Circumbinary disks in post common envelope binary systems with compact objects
Lotem Unger, Aldana Grichener, Noam Soker
TL;DR
This work addresses the formation and dynamical impact of circumbinary disks (CBDs) formed after common envelope evolution (CEE) in massive binaries containing a giant and a compact object (NS/BH). It couples a toy CBD formation model to the COMPAS population synthesis data, using a CBD angular-momentum criterion j_CBD = β J_total,RL / M_env,RL with a formation threshold j_CBD ≥ ζ sqrt{G(M_core+M_CO,f) R_CBD,in}, where R_CBD,in ≈ 2.5 a_f and ζ encodes the disk mass distribution. The study finds CBDs form most readily in BH-BH and NS-NS systems that merge within a Hubble time, but CBD–binary torques generally reduce the number of DCO mergers, potentially producing CEJSN-like transients if contraction drives a core–compact object merger. These results imply CBD formation must be accounted for in population-synthesis predictions to obtain reliable gravitational wave event-rate estimates and to anticipate associated luminous transients; they also highlight sensitivities to metallicity and disk-property parameters that motivate future coupled simulations.
Abstract
We conduct a population synthesis study using the binary population synthesis code compas to explore the formation of circumbinary disks (CBDs) following the common envelope evolution (CEE) phase of a giant star and a neutron star (NS) or black hole (BH).
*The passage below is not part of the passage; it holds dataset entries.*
Simulation summary

Compound & Symmetry & System & Method & Remark & Surface energy γ [J m⁻²] \\
\hline
germanium(IV) oxide (GeO2) & Pnma & (100)-oriented surface, 9.7 Å thin film & PBEsol & - & 1.15 \\
AlAuTi & P-6m2 & (11-20)-oriented surface, 10.9 Å thin film & r2SCAN & - & 1.79 \\
AlLa2Si & Amm2 & (010)-oriented surface, 4.5 Å thin film & PBEsol+SOC & - & 1.17 \\
HoPO4 & I41/amd & (110) surface, 9.8 Å film & PBEsol & - & 0.66 \\
Zn2CaSi2 & I4/mmm & (100)-oriented surface, 6.3 Å thin film & PBEsol & - & 1.01 \\
RuRh2NiAl4 & P4mm & (110) surface, 6.3 Å film & r2SCAN & - & 2.11 \\
Mo3RuCo2Si3 & P3m1 & (11-20) surface, 7.9 Å film & HSE06 & doubtful: it includes the strain energy of another functional's geometry & 2.29 \\
Ir2PdGa3 & P4/mmm & (110) surface, 6.2 Å film & r2SCAN & - & 1.54 \\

We focus on massive binary systems that evolve into double compact object (DCO) binaries after the exposed core of the giant collapses to form a second NS or BH. A CBD around the binary system of the giant's core and the compact object alters the orbital evolution of the binary. We parameterize the conditions for CBD formation in post-CEE binaries and present characteristics of DCO progenitors that are likely or unlikely to form CBDs. We find that CBD formation is most common in BH-BH binaries and NS-NS binaries that are expected to merge within Hubble time. Furthermore, we find that the interaction of the CBD with the core - NS/BH system at the termination of the CEE reduces the expected rate of DCO mergers, regardless of whether these binaries tighten or expand due to this interaction. If the binary system loses angular momentum to the CBD, it may produce a luminous transient due to a merger between the NS/BH and the core of the giant rather than gravitational wave sources. Thus, accounting for post-CEE CBD formation and its interaction with the binary system in population synthesis studies is significant for obtaining reliable predictions of the gravitational wave event rates expected by current detectors.